Notably, Gov. Brian Kemp, who is heading to Davos, Switzerland, for the World Economic Forum this week, was not in attendance, nor were other state Republican leaders visible in the pews, further demonstrating the starkness of the divisive political climate not only in Atlanta but around the country.
The music for the service was chosen carefully: The Ebenezer choir and a baritone soloist performed a rousing rendition of "If I Can Help Somebody," the 1945 hymn that influenced King's February 1968 sermon "The Drum Major Instinct," as Biden wiped a tear from his eye.
Then the president spoke for about 25 minutes, opening his remarks by talking about his political heroes.
"I have two... Bobby Kennedy... And no malarkey, Dr. King," Biden said.

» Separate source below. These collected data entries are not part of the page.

First-principles data

| Compound | Space group | Case | Functional | Remark | Work function [eV] | measured |
|---|---|---|---|---|---|---|
| Pt | Fm-3m | (111) surface, 20.6 Å film | DFT (PBE) | - | 5.67 | work function 6.1 eV ((111) face) |
| ordered MoSe₀.₅Te₁.₅ | Pm, monoclinic | two-dimensional structure, thickness of 2 layers | PBE+D3(BJ) | doubtful | 4.74 | - |
| frohbergite (FeTe₂) | - | (110) facet, d_slab = 11.9 Å | DFT (PBEsol) | doubtful | 4.77 | - |
| GeSi3 | C2 | (100) surface, 13.5 Å film, hydrogen-capped | DFT-LDA | - | 4.32 | - |
| CoCl2 | P-3m1 | sheet, 2 layers | DFT-LDA | - | 6.23 | - |
| RuIr intermetallic | P6̄m2, hexagonal | (112̄0) facet, d_slab = 4.1 Å | DFT (PBEsol) | - | 4.91 | - |
| As₂SSe₂ | - | phosphorus on the sulfur site (1-fold site) in a sheet, 25% P doping | AM05 | doubtful | 4.97 | - |
| hafnium titanium nitride Hf₂TiN₃ | Immm, orthorhombic | (010) facet, d_slab = 6.7 Å | r2SCAN+rVV10 | - | 2.35 | - |
| MoPt₂ intermetallic | Immm, orthorhombic | (001) facet, d_slab = 16.5 Å | optB88-vdW | - | 5.68 | - |
| orthorhombic InS | - | (010) facet, d_slab = 10.7 Å | DFT (PBEsol) | - | 4.35 | - |
| Sn | - | (110)-oriented slab, ~10 Å thick, outermost Sn replaced by Si | DFT (PBE) | - | 4.78 | - |
| Fe3Pt | - | (111) film, about 9 Å thick | DFT (PBE) | - | 4.82 | - |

First-principles data

crystal; space group; case; method; remark; result
clean (110) facet of W; -; "reaction [C4H10O3P]H* + Mo(NtBu)2(NMe2)2 → [C4H10O3P]Mo(NtBu)2(NMe2)* + HNMe2 (Mo(NtBu)2(NMe2)2 = bis(tert-butylimido)bis(dimethylamido)molybdenum) at a full inhibitor layer of butylphosphonic acid (bound by BuPO3H2 → PC4H10O3* + ½ H2; 5.4 per nm²), less one molecule per cell,, 1.48 nm² cell"; optB88-vdW//r2SCAN+rVV10; "not checked against measurements; a product has no bond to the surface, and might desorb; other bonds change too; the reference layer relaxed to a lower form"; reaction energy (from the separated reactants to the separated products) 0.05 eV
gas-phase DEA channel FeI(CO)2 + e⁻ → FeI(CO)⁻ + CO; -; -; CCSD(T)//ωB97X-D3(BJ); not checked against measurements; thermochemical threshold energy at 0 K -0.98 eV
Zn_Nb in the outermost atomic layer of Nb(110); -; -; rev-vdW-DF2; -; "height of Zn above the clean surface's top atoms 0.00 Å; displacement of Zn from the lattice site 0.01 Å; distance from Zn to the nearest Nb 2.80 Å; Bader charge of Zn -0.51 e; largest displacement of a host atom 0.11 Å"
substitutional N on the O site in amorphous Ga-Zn-O (Ga:Zn = 1:2); -; at an O site originally bonded to Ga at 1.83 Å, Ga at 1.85 Å, Zn at 1.99 Å; HSE06 (relaxed in HSE06); "a learned potential made the glass; not checked against measurements, and a related check on crystals missed; one site in one model"; "reaction energy of filling the O vacancy (negative if favourable) (from ½N2, charge 0 when empty and -1 when filled, Fermi level at the conduction band minimum) -0.63 eV; reaction energy of filling the O vacancy (negative if favourable) (from ½N2, charge +2 when empty and -1 when filled, Fermi level at the conduction band minimum) -2.24 eV"
amorphous WO3 with 4.1 OH per nm² (a model of tungsten's native oxide); -; MoF6 adsorbed, 1.46 nm² cell; r2SCAN+rVV10; "not checked against measurements; one patch of a glass that a learned potential made"; molecular adsorption energy (negative if bound) -0.53 eV
amorphous gallium zinc oxide with an atomic Ga:Zn ratio of 2:1; -; "Ga atom (with a share of the trapped electrons; neighbours O at 1.87, 1.87 and 1.98 Å; nearest metal Ga at 2.60 Å; 1.51 Å from the defect) at an O vacancy (charge 0; the missing O was bonded to 2 Ga and 1 Zn; nearest metals Ga at 1.5 Å, Ga at 1.7 Å, Zn at 2.2 Å, Ga at 3.2 Å and Ga at 3.3 Å)"; r2SCAN; "not checked against measurements; a learned potential made the glass; with the core hole its sign may differ"; "initial-state Ga 1s binding-energy shift (relative to its element's mean in the defect-free film) 0.19 eV; initial-state Ga 1s binding-energy shift (relative to the same atom without the defect) 0.14 eV"
gaseous C6H5Cl; -; name: chlorobenzene; CCSD(T)//ωB97X-D3(BJ); "not checked against measurements; the ion is at best metastable"; "adiabatic electron affinity (the anion is much stretched) -0.34 eV; anion vertical detachment energy (the anion is much stretched) 2.27 eV"
Al3Sc (scandium trialuminide); Pm-3m; bound Cl–vacancy pair, with the vacancy on the Al site,, Cl next to 8 Al and 4 Sc, including the vacancy's formation, Cl taken from HCl with release of H2, removed Al referred to the pure element; r2SCAN; not checked against measurements; "solution energy (without zero-point energy) 2.44 eV; solution energy (with zero-point energy) 2.40 eV"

"Rev. Martin Luther King Jr. was a nonviolent warrior for justice…We come to contemplate his moral vision and commit ourselves to his path,” he added.
He then transitioned to the role faith plays in shaping democracy, saying that the soul of America is "the breath, the life, the essence of who we are." He added that what has happened to the country in the past six years will determine what happens over the next several decades.
"Are we a people who will choose democracy over autocracy?" Biden asked. "We thought [democracy] was settled... We have to choose community over chaos and love over hate. MLK showed us the way, and we should pay attention."
Biden mentioned the two busts that flank his fireplace in the White House — a bronze of MLK on one side and of Rosa Parks on the other, and said he looks to them for inspiration.
Then Biden brought up the ever-prescient question King asked here in a 1967 Southern Christian Leadership Conference speech, “Where do we go from here?”
Unlike the goal of Dr. King and the Southern Leadership Conference to “redeem the soul of America” in the 1960s, today’s efforts are complicated by fraying institutions and tattering democracy, Biden said.
Yet, these decades later Atlanta remains at the epicenter of discussions about race, poverty and income inequality, as well as innovation and the moral leadership of its two Nobel Peace Laureates, Martin Luther King, Jr. and Jimmy Carter.
"We’re all imperfect beings, but we can do our best to seek a life of hope and love and truth," Biden said. "That's what I try to do every day. Nothing is guaranteed in our democracy — we must defend it, protect it, repair the breach."
After telling the parishioners to "keep the faith," Biden later linked arms with Warnock, Bottoms and others to sing the final anthem of the service, the continuing mantra of the civil rights movement, "We Shall Overcome."